* TASK DESCRIPTION *
According to the BON8 format notes below, how are strings encoded?

* EXTRACT *
· · · ·
Here are the reasons for creating the BON8 data format:

Exact translation between JSON and BON8
A canonical representation to allow signing of messages.
No extensibility, allows every parser to handle every BON8.
Low amount of overhead.
Quick encode / decode.
Self terminating, a valid BON8 message can be decoded without a buffer-length.

Encoding

The idea of this encoding is that strings are encoded as UTF-8.

UTF-8 has a lot of codes that fall within the invalid range which can be used to encode different kinds of data.

All of these invalid UTF-8 start-code-units have been assigned below to reduce the ability to extent the format, and to improve compression of the data.
· · · ·
* MATERIAL PROVIDED *
[-3.868, -0.008, -10.656], [-9.581, 3.318, -10.635], [-1.907, 3.359, -10.668], [-3.832, 6.667, -10.63], [-5.775, 3.328, -10.642], [-5.766, -3.319, -10.601], [-7.694, 0.008, -10.494], [-3.859, -0.003, -8.274], [-9.608, 3.328, -8.264], [-1.921, 3.336, -8.284], [-5.769, 3.341, -8.259], [-3.859, 6.654, -8.25], [-5.765, -3.342, -8.224], [-7.695, 0.003, -8.171], [-1.925, 1.11, -7.486], [-7.691, 4.431, -7.458], [-3.847, -2.218, -7.464], [-3.843, 4.437, -7.47], [-1.938, 7.777, -7.456], [-5.762, 1.12, -7.457], [-7.697, -2.231, -7.456], [-7.693, -2.221, -5.104], [-1.923, 7.773, -5.104], [-5.77, 1.11, -5.104], [-7.693, 4.442, -5.104], [-1.923, 1.11, -5.104], [-3.846, 4.442, -5.104], [-3.846, -2.221, -5.104], [-5.77, -1.11, -4.318], [-7.693, 2.221, -4.318], [-3.846, 2.221, -4.318], [-5.77, 5.552, -4.318], [-7.693, -4.442, -4.318], [-1.923, 5.552, -4.318], [-1.923, -1.11, -4.318], [-5.77, -1.11, -1.963], [-7.693, 2.221, -1.963], [-3.846, 2.221, -1.963], [-5.77, 5.552, -1.963], [-7.693, -4.442, -1.963], [-1.923, 5.552, -1.963], [-1.923, -1.11, -1.963], [-3.846, 0.0, -1.178], [-5.77, 3.331, -1.178], [-1.923, 3.331, -1.178], [-3.846, 6.662, -1.178], [-5.77, -3.331, -1.178], [-7.693, 0.0, -1.178], [-1.923, 9.993, -1.178], [-3.846, 0.0, 1.178], [-5.77, 3.331, 1.178], [-1.923, 3.331, 1.178], [-3.846, 6.662, 1.178], [-5.77, -3.331, 1.178], [-7.693, 0.0, 1.178], [-1.923, 9.993, 1.178], [-1.923, 1.11, 1.963], [-3.846, 4.442, 1.963], [-7.693, -2.221, 1.963], [-1.923, 7.773, 1.963], [-3.846, -2.221, 1.963], [-5.77, 1.11, 1.963], [-7.693, 4.442, 1.963], [-1.923, 1.11, 4.318], [-3.846, 4.442, 4.318], [-7.693, -2.221, 4.318], [-1.923, 7.773, 4.318], [-3.846, -2.221, 4.318], [-5.77, 1.11, 4.318], [-7.693, 4.442, 4.318], [-7.693, -4.442, 5.104], [-1.923, 5.552, 5.104], [-5.77, -1.11, 5.104], [-7.693, 2.221, 5.104], [-1.923, -1.11, 5.104], [-3.846, 2.221, 5.104], [-5.77, 5.552, 5.104], [-5.775, 5.535, 7.45], [-1.945, 5.534, 7.447], [-7.706, 2.23, 7.45], [-1.929, -1.094, 7.47], [-5.769, -1.134, 7.465], [-7.703, -4.46, 7.485], [-3.842, 2.206, 7.471], [-3.861, 6.672, 8.201], [-7.712, -0.003, 8.155], [-5.765, -3.365, 8.257], [-5.768, 3.313, 8.23], [-9.619, 3.315, 8.312], [-3.863, -0.009, 8.281], [-1.928, 3.328, 8.283], [-3.861, 6.663, 10.544], [-7.71, 0.015, 10.477], [-5.737, -3.413, 10.63], [-5.793, 3.309, 10.584], [-0.004, -0.045, 10.713], [-3.877, 0.007, 10.668], [-1.922, 3.329, 10.667], [-7.642, -2.186, 11.276], [-3.888, 4.459, 11.319], [-3.824, -2.221, 11.431], [-5.838, 1.096, 11.377], [-1.935, 7.684, 11.417], [-7.673, 4.356, 11.516], [-1.937, 1.1, 11.456], [-4.278, 8.512, 13.591], [-7.171, 3.738, 13.833], [-1.826, 6.98, 13.731], [-4.752, -2.881, 13.65], [-7.089, -1.877, 13.551], [-6.558, 0.636, 13.627], [-7.099, -4.235, 14.368], [-1.966, 1.322, 13.836], [-4.381, 5.052, 13.946], [-4.523, 2.328, 14.632], [-1.707, 4.075, 14.374], [-9.602, 2.868, 15.225], [-4.359, -0.405, 15.482], [-6.986, 6.035, 16.256], [-7.477, -0.926, 15.797], [-2.082, 1.92, 16.78], [-2.301, 10.094, 18.193], [-3.79, 3.882, 18.108], [-5.833, -1.515, 17.956], [-6.394, 3.271, 16.466], [-0.96, 4.351, 18.024], [-3.247, -0.356, 18.211], [-6.642, -4.145, 18.531], [-2.569, 6.04, 16.343], [-5.333,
· · · ·
* WORKED SOLUTION *
As UTF-8.